Break out or freak out—stocks try to push higher

With May's soft jobs report, the Fed is boxed in, waiting for fresh data. But stocks are struggling to break out anyway, even without a clear read on interest rates.

Markets have given lower odds to Fed rate hikes this summer, so a Monday speech by Fed Chair Janet Yellen was important in terms of setting expectations.

"If we get a decline in June jobs, and the U.K. opts to stay in the EU, then we have a shot at a July hike. She's clearly leaving all options open," said Diane Swonk, CEO of DS Economics. "Cautious optimism was the dominant theme of her talk, and saying not to make too much about the May employment report."

Janet Yellen, chair of the U.S. Federal Reserve
Charles Mostoller | Getty Images
Janet Yellen, chair of the U.S. Federal Reserve

Stocks rose Monday, after Yellen emphasized the Fed was waiting to see more economic data following May's stunningly bad jobs report, which showed just 38,000 nonfarm payrolls — a miss of about 125,000. There are few catalysts for Tuesday's markets, so traders are watching China's expected foreign reserves data overnight, and U.S. productivity and costs at 8:30 a.m.

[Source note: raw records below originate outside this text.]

First-principles data

r2SCAN run on lithium tetraiodogallate (I-4), neutral gallium vacancy defect (VGa), vs. pure elements, 48 atoms/cell finished: formation energy = 3.92 eV
HISS run on Ta4WSe10, 2D sheet finished: density of electronic states g(E) within roughly 0.4 eV on either side of the Fermi level = 0.237 states/eV per atom
HSE12 run on LiZrPtGa (F-43m) finished: calculated lowest direct band-gap energy E_dir = 2.565 eV, mh* (harmonic average over directions) = 0.642 m_0
HSE06 run on Cr4AuGeC2 (P-6m2) finished: calculated VBM–CBM gap = 0.00 eV
optPBE-vdW run on MnRhCoSi (F-43m) finished: total magnetic moment per atom = 1.25 μB/atom
PBEsol run on InSb3Se6 (P21/m), (010) slab, 6.1 Å thick layer finished: E_vac − E_VBM = 4.67 eV
r2SCAN run on CrMo2CN2 (P-6m2), (11-20) slab, 8.5 Å thick layer finished: density of electronic states g(E) within roughly 0.2 eV on either side of the Fermi level = 0.463 states/eV per atom
rVV10 run on Zr5P2Se4 (C2/m), neutral zirconium vacancy defect (VZr) (site 2 of 3), cell size N_atoms = 33 finished: density of electronic states g(E) within roughly 0.4 eV on either side of the Fermi level = 0.416 states/eV per atom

EDT.

Some strategists say the market will have a hard time breaking out of its current range, but it continues to trade persistently higher with the S&P 500 ending Monday up 10 points at 2,110, a new closing high for 2016.

"We're right at the top of the range for stocks," said John Canally, market strategist and economist at LPL Financial.

"We're at the 2,111 level that we have not cracked like eight or nine times. If the Fed is going to take a slow-go approach, that's going to benefit bonds."

Canally said a lot of investors are neutral and don't know which way to jump. "Is the Fed hiking rates, or not hiking rates, the catalyst for stocks? Does the market want them to raise rates? That's an interesting question. I don't know the answer, and the market has moved on both," he said.

Canally said, like him, a lot of investors are waiting to buy the dips, and there's some concern they are not going to be positioned if there should be a sharp move to the upside. "It's a very, very range-bound market. Most people are waiting around, like we are, to buy the dips as soon as there's a 5 percent dip," he said. "I think too many people are in the neutral camp. The Fed and Brexit are the two big fundamental catalysts and we do need to see some follow-through in earnings."

Ari Wald, Oppenheimer technical analyst, said the stock market acts like it's going to break out. "No real damage has been done of late and we obviously rallied. I'm encouraged by how we rallied. We really have seen the leadership work down the capitalization ladder. ... Usually when you see strength across capitalizations, it tends to characterize rallies that are likely to continue. We think the S&P is continuing to set up new rally highs."

The Russell 2000 index of small-cap stocks ended higher at 1,176, a gain of 1 percent Monday.

In the bond market, yields moved temporarily lower as Yellen spoke. The Fed sensitive two-year yield was at 0.80 percent late in the day, barely changed. Rate hike expectations, based on Fed funds futures, fell after Yellen spoke. Odds for a July rate hike fell to 28 percent for July, from 33 percent before Yellen spoke. Those odds were 63 percent for July before the May jobs report.

Art Hogan, chief market strategist of Wunderlich Securities, said a case could be made for the market to remain trapped — with the S&P in a range between about 2,088 and 2,120, until there is more evidence on the economy. "You've got a conundrum of confusion in economic data right now. If you look over the past two weeks, everything was positive except for jobs creation," he said.

Analysts said the Fed's meeting next week could help clarify its forecasts on interest rates and the economy, which are released after the meeting. The Fed expects two rate hikes this year, and the market basically expects to see that view unchanged, for now.

That leaves Brexit, the U.K. vote on leaving the European Union on June 23, as the next big event.

"Your near-term black swan is that vote. The market is dead convinced they'll remain. If they leave, it's going to be bad. It'll inflate the value of Treasurys. It will inflate gold. Stocks will sell off. Markets have just not priced that in," said Canally.

Besides productivity data, there is consumer credit at 3 p.m. Tuesday and the auction of three-year notes at 1 p.m. EDT.